> _Directions_
Take from the data every line in which the word "harmonic" is found.

> _Data records_
++++++++++

Within MGGAC, CdHg₂Se₂Te [Imm2] is found to have a hole mass (harmonic mean over directions) of 0.188 m_e.

Within r2SCAN+SOC, CaHfN2 [P4/nmm] is found to have a hole mass (harmonic mean over directions) of 0.624 m_e.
crystal; space group; case; method; remark; result; lab value
Al₂S₃; I4₁md; Sb on the S site (Sb_S) (3-fold site), 1 out of 24; HSE06 hybrid DFT; -; "theoretical widest gap near the Fermi level 1.462 eV; theoretical gap between filled and empty levels 1.183 eV; net spin moment of the cell 1 μB; largest spin moment on one atom 0.327 μB"; undoped Al2S3 (wurtzite): band gap 4.1 eV (298 K)
Al6As5Sb; Pmm2; neutral As-on-Sb antisite, 48-atom cell; DFT-LDA; -; "theoretical widest gap near the Fermi level 1.134 eV; theoretical gap between filled and empty levels 1.134 eV"; -
FeSi-type RuGe; -; -; HSE03; -; "theoretical widest gap near the Fermi level 0.479 eV; theoretical gap between filled and empty levels 0.479 eV"; band gap 0.15 eV (B20 cubic, ceramic, electrical resistivity)
Ag₃VSe₄; Pmn2₁; Ti on the vanadium site (Ti_V), 1 out of 4; HSE06 hybrid DFT; -; "theoretical widest gap near the Fermi level 1.054 eV; theoretical gap between filled and empty levels 0.000 eV"; -
Sb2OSSe; C2/m; -; r2SCAN+D4; -; "theoretical widest gap near the Fermi level 1.289 eV; theoretical gap between filled and empty levels 1.289 eV"; -
double perovskite Sr₂AlTaO₆; Fm3̄m; Ca on the Sr site (Ca_Sr), 1 out of 8; r2SCAN+D3(BJ)-ATM; -; "theoretical widest gap near the Fermi level 4.189 eV; theoretical gap between filled and empty levels 4.189 eV"; -
half-Heusler LiZnAs; F4̄3m; neutral As vacancy (V_As), 48-atom supercell; r2SCAN+D4; doubtful; theoretical widest gap near the Fermi level 1.210 eV; undoped LiZnAs (F-43m): band gap 1.51 eV
Ba₂BiNbO₆; R3; -; HSE06 hybrid DFT; -; "theoretical widest gap near the Fermi level 4.010 eV; theoretical gap between filled and empty levels 4.010 eV"; Ba2BiNbO6 (double perovskite, R-3): band gap 2.8 eV (film, 300 K, UV-vis-NIR absorption)
RbSO₂H; C2/m; -; optB86b-vdW; -; "theoretical widest gap near the Fermi level 3.352 eV; theoretical gap between filled and empty levels 3.352 eV"; -
BeAs₂; P2₁/c; -; evGW0@r2SCAN; -; "theoretical widest gap near the Fermi level 1.329 eV; theoretical gap between filled and empty levels 1.329 eV"; -
Cd2Zn3S3Se2; Imm2; neutral Se vacancy (next to 4 Zn), 30-atom cell; HSE06 hybrid DFT; -; "theoretical widest gap near the Fermi level 2.219 eV; theoretical gap between filled and empty levels 2.219 eV"; -
InGa₃S₄; R3m; -; HSE06+D3(BJ); -; "theoretical widest gap near the Fermi level 2.087 eV; theoretical gap between filled and empty levels 2.087 eV"; -
B₄P₃Sb; Amm2; -; GFN1-xTB (tight binding); -; "theoretical widest gap near the Fermi level 1.031 eV; theoretical gap between filled and empty levels 1.031 eV"; -
KAs₄O₆Br; P6/mmm; neutral K self-interstitial (Kᵢ), 36-atom supercell; r2SCAN+D3(BJ)-ATM; -; "theoretical widest gap near the Fermi level 3.116 eV; theoretical gap between filled and empty levels 0.000 eV"; -
ScAlO₃ perovskite; -; As on the O site (As_O) (site 1 of 2), 1 out of 24; r2SCAN meta-GGA; -; "theoretical widest gap near the Fermi level 1.699 eV; theoretical gap between filled and empty levels 1.060 eV"; -
Cd3ZnSn2O8; Pm; -; r2SCAN+D3(BJ); -; "theoretical widest gap near the Fermi level 1.265 eV; theoretical gap between filled and empty levels 1.265 eV"; -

++++++++++

> _Expected answer_
Within MGGAC, CdHg₂Se₂Te [Imm2] is found to have a hole mass (harmonic mean over directions) of 0.188 m_e.
Within r2SCAN+SOC, CaHfN2 [P4/nmm] is found to have a hole mass (harmonic mean over directions) of 0.624 m_e.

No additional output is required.